◆ PAGE EXTRACT:
Metalink Note on Datafile Recovery Will Corrupt Database

Nov 8, 2007 / By Christo Kutrovsky

Tags: , , , , ,

Thinking I had something new, I wrote this article about recovering deleted files. However, it turns out Frits Hoogland had already blogged about recovery of deleted files on linux, as Frits pointed out in a comment on my blog, where he also mentioned a metalink note on this matter.

The note ID is: 444749.1 “Retrieve deleted files on Unix / Linux using File Descriptors”. I went and looked into it and the procedure it describes.

Although it does explain how to recover the deleted file, this procedure will leave the database in an inconsistent state. It will corrupt your database. Queries will produce the wrong results randomly, depending on cache usage, how busy the database is, et cetera.

(Before you read the details, I would like to point out that this metalink note is not fully reviewed, as it states in the very beginning of the note:)

“This document is being delivered to you via Oracle Support’s Rapid Visibility (RaV) process, and therefore has not been subject to an independent technical review.”

The procedure outlined in the note describes how to recover the deleted file and put it in the same location as the deleted file. The problem is that it doesn’t include offlining/onlining the file, so the database ends up with two distinct copies of the file:

  1. The deleted file is opened by dbwriter and whatever other user processes (connections) that had to read from the file.
  2. The new, recovered file is open by all new sessions, or existing sessions that did not need to read from the file.

The problem with this state is that all write operations will go through the dbwriter, and thus end up in the deleted file. They will also end up in the Oracle buffer cache. They will be readable from all other sessions, as long as they are in the buffer cache. However if they get aged out of the buffer cache, “new” sessions will be reading the recovered file thus will not see these changes.

Here’s the test case with inline explanations:

/ra5a/orabkp/test/TEST/datafile> sqlplus test/test

SQL*Plus: Release 10.2.0.3.0 - Production on Thu Nov 8 12:45:40 2007

Copyright (c) 1982, 2006, Oracle.  All Rights Reserved.

Connected to:
Oracle Database 10g Release 10.2.0.3.0 - 64bit Production

SQL> select count(*) from lost_table;

  COUNT(*)
----------
     50070

SQL> select file_name from dba_data_files where tablespace_name='LOST';

FILE_NAME
---------------------------------------------------
/ra5a/orabkp/test/TEST/datafile/lost.dbf

That was the setup. We know which file to delete.

This is freshly-started database. We will need multiple sessions to best show the effect. We will call the current session “SESSION A”.

Running this query opens the file lost.dbf in the current session, and loads the buffer cache:

SQL> select count(*) from lost_table;

  COUNT(*)
----------
     50070

SQL> !rm /ra5a/orabkp/test/TEST/datafile/lost.dbf

We can still query the table as it is in the Oracle buffer cache:

SQL> select count(*) from lost_table;

  COUNT(*)

◆ HOW TO COMPLETE THIS TASK: According to the article on the Metalink note and datafile recovery, through which process do all write operations go once the database has two distinct copies of the file?

◆ GIVEN ENTRIES:
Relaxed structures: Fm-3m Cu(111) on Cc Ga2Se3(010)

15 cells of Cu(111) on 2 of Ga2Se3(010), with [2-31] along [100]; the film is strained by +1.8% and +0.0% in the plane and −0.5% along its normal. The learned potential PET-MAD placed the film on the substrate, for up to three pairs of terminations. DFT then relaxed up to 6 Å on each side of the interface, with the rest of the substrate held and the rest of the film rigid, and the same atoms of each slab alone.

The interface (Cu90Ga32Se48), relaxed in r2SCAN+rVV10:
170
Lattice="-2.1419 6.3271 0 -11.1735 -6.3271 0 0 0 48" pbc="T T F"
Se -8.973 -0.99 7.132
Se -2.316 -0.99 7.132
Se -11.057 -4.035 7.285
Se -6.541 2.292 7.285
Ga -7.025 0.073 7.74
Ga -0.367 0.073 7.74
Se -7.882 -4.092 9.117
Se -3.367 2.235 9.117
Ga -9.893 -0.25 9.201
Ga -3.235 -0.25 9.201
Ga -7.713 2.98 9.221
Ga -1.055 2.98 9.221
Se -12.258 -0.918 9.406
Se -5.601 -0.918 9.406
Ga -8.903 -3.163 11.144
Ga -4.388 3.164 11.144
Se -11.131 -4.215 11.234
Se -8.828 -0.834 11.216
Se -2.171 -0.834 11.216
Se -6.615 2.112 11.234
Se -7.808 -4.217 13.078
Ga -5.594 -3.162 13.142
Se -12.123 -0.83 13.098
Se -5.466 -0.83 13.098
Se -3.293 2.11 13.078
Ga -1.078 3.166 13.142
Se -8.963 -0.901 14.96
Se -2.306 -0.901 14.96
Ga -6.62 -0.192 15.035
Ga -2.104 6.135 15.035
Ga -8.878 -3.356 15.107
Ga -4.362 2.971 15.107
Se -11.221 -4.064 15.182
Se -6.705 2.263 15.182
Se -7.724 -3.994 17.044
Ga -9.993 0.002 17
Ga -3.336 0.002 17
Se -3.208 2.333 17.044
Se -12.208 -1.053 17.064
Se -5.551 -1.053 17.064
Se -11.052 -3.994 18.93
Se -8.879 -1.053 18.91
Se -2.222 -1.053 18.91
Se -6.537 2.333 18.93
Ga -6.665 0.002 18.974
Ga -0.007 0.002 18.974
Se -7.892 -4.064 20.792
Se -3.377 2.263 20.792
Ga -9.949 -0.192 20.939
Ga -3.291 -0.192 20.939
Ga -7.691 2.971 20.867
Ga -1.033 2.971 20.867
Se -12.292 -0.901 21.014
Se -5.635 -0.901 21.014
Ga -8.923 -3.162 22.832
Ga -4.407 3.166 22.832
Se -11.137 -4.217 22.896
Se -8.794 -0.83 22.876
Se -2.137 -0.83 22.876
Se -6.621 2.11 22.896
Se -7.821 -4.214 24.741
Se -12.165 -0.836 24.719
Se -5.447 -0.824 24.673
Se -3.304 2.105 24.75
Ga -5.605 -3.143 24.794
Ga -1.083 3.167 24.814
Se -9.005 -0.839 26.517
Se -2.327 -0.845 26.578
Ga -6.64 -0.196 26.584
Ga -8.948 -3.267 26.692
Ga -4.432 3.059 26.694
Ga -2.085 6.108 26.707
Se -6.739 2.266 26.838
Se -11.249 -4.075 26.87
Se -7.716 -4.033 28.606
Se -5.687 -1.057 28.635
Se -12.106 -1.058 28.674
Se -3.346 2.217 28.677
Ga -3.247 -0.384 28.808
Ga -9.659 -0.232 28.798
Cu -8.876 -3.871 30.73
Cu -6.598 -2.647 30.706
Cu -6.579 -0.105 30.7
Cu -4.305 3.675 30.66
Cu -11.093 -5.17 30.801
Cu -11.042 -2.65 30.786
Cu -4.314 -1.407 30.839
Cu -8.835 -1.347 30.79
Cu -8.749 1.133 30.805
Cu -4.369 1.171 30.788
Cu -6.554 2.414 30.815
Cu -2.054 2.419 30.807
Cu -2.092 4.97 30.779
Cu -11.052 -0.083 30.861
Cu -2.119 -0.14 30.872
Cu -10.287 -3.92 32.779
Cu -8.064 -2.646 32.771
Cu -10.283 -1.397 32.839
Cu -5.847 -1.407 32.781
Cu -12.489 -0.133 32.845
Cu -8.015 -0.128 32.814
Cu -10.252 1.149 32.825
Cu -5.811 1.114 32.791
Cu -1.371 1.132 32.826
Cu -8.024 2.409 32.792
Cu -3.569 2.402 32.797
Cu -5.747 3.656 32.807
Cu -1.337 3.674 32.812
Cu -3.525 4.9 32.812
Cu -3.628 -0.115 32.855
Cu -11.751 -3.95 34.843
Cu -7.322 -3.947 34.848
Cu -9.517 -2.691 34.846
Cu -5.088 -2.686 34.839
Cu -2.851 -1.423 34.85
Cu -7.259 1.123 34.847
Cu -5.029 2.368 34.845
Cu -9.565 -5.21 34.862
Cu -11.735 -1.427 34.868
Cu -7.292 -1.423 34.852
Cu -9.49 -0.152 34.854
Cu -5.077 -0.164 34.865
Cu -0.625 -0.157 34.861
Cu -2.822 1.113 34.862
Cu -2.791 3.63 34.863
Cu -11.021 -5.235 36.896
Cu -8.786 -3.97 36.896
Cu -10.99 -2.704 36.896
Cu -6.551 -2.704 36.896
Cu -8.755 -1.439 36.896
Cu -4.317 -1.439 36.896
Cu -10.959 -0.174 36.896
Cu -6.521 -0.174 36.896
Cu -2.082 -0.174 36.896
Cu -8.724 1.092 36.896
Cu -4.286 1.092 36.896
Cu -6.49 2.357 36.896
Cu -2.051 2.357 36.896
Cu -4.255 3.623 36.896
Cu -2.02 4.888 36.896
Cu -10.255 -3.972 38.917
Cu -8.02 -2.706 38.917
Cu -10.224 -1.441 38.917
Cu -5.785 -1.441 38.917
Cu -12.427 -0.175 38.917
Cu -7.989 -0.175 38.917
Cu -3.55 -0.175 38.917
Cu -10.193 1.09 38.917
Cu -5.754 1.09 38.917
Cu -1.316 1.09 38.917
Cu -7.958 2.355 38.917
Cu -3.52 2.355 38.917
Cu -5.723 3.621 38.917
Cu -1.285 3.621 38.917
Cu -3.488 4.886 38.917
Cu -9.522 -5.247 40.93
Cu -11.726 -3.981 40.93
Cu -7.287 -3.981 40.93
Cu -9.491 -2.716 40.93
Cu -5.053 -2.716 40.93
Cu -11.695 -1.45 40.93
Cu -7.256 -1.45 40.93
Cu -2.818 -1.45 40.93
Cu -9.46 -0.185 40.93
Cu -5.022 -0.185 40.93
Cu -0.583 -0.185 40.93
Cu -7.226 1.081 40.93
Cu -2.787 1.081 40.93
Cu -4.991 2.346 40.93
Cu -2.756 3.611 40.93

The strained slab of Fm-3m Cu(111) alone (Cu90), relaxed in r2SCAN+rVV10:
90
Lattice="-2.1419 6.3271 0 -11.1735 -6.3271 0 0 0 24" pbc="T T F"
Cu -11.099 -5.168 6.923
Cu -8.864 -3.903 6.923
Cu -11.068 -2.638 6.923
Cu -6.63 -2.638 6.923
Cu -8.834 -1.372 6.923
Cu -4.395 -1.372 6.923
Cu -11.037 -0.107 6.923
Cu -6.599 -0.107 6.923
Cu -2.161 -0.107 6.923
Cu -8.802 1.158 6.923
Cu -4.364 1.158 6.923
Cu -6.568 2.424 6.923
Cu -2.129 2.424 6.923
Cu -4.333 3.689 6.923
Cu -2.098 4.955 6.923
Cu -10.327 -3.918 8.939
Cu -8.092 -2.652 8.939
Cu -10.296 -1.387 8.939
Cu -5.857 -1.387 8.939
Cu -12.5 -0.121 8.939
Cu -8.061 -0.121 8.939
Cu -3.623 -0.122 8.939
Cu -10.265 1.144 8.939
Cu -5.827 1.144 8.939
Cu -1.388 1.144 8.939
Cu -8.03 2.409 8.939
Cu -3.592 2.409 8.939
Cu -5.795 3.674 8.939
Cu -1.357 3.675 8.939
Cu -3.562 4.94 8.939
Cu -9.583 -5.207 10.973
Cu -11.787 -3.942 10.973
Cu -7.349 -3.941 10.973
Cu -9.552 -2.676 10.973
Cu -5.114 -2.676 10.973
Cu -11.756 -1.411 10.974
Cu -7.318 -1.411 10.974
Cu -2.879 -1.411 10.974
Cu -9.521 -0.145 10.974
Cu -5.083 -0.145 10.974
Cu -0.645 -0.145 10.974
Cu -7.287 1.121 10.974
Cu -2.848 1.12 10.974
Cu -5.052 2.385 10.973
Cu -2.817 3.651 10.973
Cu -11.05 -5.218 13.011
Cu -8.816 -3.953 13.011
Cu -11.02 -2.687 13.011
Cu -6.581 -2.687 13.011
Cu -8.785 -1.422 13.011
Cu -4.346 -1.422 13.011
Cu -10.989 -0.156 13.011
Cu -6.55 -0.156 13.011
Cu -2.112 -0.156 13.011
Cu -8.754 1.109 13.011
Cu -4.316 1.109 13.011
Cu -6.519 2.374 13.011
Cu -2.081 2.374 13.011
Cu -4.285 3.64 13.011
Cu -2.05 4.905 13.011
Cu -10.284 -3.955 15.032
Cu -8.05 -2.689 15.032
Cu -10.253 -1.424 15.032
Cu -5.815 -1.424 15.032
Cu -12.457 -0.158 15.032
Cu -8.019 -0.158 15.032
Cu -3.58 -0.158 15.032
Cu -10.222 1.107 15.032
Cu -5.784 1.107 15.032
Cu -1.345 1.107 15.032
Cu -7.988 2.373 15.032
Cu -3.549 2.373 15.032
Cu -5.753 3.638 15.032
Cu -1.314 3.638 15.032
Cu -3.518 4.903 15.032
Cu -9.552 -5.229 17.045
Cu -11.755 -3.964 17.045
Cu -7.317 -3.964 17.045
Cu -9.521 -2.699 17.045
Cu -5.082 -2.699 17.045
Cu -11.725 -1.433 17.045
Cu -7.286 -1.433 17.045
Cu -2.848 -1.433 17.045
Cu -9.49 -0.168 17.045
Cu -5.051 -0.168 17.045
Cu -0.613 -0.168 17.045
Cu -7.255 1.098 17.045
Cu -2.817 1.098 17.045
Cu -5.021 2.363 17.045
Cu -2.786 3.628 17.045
--
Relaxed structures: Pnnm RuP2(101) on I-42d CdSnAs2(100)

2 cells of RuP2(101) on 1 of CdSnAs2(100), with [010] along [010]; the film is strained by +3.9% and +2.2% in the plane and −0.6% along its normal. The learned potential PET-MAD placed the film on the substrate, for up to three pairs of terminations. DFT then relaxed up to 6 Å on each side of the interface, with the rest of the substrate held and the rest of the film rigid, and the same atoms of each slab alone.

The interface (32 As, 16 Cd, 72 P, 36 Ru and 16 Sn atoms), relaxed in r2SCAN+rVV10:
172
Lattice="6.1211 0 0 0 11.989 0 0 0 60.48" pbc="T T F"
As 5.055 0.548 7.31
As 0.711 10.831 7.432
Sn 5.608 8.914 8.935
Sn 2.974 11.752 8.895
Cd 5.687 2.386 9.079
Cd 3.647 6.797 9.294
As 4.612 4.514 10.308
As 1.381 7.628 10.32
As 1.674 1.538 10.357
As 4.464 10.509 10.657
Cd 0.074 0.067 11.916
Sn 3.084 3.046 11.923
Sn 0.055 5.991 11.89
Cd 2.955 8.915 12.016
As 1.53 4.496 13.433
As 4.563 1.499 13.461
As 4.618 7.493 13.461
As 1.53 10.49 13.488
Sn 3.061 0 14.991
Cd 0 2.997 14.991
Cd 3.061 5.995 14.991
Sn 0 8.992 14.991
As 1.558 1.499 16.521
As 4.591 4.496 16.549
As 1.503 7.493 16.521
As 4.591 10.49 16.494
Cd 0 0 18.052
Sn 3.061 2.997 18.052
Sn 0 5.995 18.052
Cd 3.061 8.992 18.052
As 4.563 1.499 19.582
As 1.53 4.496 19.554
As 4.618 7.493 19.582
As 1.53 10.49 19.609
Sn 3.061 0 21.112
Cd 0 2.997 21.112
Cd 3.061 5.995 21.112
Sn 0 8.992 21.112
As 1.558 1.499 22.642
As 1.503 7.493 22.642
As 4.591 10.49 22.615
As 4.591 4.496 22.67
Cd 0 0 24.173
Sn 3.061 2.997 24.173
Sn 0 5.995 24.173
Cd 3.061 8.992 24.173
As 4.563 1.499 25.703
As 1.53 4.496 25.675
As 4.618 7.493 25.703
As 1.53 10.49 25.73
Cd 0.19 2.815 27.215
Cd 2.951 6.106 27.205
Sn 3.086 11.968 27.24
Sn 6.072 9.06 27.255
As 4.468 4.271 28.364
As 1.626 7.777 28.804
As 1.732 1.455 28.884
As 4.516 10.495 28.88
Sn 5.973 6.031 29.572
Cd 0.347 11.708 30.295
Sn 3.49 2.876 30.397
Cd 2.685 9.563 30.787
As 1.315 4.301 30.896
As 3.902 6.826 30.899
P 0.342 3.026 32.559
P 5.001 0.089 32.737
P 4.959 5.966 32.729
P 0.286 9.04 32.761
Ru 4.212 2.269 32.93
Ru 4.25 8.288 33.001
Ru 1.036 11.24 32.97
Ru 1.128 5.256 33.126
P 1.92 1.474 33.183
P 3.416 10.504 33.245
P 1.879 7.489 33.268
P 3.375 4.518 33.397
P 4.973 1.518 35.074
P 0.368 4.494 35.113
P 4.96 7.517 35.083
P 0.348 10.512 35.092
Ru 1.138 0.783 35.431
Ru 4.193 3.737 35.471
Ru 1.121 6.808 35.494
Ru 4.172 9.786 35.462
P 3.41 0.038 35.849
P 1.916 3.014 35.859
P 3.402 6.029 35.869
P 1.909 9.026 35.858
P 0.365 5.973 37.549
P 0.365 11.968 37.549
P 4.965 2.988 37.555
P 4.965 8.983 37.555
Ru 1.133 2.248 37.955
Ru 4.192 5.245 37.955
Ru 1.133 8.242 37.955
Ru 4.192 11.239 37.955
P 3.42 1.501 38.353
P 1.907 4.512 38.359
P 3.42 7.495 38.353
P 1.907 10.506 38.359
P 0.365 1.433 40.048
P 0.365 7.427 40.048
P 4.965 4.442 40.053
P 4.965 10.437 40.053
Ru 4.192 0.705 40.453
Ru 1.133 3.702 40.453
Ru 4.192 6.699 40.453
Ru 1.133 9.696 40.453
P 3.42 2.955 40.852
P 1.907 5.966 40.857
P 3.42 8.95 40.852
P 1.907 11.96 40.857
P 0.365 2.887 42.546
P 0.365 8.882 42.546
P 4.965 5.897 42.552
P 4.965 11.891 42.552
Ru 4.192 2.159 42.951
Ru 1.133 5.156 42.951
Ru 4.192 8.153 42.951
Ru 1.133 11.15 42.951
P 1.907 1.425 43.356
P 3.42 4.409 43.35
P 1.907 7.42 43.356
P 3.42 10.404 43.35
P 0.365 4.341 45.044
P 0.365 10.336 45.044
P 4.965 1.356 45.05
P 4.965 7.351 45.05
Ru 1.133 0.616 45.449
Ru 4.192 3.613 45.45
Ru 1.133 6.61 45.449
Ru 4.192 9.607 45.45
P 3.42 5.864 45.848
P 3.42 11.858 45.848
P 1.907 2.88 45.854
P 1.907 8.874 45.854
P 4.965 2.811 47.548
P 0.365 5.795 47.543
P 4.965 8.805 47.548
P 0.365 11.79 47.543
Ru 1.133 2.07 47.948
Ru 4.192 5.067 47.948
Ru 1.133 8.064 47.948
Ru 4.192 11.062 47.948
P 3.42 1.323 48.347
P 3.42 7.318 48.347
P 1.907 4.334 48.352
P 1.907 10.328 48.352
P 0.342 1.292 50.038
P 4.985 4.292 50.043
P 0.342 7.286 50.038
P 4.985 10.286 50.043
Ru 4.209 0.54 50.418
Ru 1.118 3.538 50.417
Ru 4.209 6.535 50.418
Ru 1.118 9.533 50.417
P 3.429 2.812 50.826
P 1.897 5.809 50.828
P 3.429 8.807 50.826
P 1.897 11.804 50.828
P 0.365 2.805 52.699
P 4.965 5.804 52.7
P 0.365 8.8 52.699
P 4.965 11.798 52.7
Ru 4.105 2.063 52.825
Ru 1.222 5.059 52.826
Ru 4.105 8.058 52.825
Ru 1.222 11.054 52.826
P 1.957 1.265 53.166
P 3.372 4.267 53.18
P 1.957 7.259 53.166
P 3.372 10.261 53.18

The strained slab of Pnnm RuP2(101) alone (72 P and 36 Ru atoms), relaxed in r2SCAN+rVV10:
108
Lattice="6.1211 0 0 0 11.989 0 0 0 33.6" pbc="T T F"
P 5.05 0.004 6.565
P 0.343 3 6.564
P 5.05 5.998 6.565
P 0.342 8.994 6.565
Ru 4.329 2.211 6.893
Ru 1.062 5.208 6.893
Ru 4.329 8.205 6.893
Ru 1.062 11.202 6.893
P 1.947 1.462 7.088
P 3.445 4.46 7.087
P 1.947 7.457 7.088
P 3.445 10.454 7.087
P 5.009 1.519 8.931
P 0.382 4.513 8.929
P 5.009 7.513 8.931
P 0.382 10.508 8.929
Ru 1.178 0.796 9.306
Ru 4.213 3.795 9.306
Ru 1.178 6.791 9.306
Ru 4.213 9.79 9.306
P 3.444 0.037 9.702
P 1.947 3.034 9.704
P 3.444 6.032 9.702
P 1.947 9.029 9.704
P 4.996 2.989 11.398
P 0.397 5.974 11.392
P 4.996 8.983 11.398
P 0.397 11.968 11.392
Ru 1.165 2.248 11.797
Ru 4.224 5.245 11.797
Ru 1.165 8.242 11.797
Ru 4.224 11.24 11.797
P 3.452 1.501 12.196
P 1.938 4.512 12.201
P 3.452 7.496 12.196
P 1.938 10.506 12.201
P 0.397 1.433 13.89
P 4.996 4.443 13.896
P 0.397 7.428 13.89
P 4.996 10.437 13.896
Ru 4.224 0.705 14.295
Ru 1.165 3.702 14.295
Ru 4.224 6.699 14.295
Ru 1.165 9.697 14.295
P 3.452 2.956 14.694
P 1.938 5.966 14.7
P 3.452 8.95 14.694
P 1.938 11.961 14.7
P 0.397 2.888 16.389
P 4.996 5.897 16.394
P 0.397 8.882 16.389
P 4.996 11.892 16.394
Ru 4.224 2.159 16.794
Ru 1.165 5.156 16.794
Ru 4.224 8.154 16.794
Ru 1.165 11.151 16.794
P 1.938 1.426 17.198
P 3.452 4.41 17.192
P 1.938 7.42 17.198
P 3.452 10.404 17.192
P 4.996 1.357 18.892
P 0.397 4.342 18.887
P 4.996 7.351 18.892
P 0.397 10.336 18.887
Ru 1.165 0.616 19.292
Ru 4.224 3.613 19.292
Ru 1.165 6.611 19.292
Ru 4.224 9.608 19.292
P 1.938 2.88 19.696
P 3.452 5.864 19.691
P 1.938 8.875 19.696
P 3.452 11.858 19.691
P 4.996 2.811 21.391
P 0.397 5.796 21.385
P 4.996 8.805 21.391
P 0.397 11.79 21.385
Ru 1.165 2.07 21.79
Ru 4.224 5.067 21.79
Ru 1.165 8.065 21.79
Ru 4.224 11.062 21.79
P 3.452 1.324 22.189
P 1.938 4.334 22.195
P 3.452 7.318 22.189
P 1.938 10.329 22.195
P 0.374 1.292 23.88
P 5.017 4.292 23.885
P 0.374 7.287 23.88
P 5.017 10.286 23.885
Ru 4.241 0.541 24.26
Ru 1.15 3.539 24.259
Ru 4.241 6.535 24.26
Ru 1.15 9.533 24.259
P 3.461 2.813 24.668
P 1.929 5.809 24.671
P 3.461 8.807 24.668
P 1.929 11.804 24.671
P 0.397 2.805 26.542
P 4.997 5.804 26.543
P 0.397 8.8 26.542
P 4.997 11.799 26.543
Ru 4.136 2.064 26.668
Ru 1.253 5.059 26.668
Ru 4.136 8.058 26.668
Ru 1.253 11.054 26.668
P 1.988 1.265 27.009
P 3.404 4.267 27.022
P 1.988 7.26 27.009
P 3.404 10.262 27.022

◆ FINISHED TASK: The dbwriter.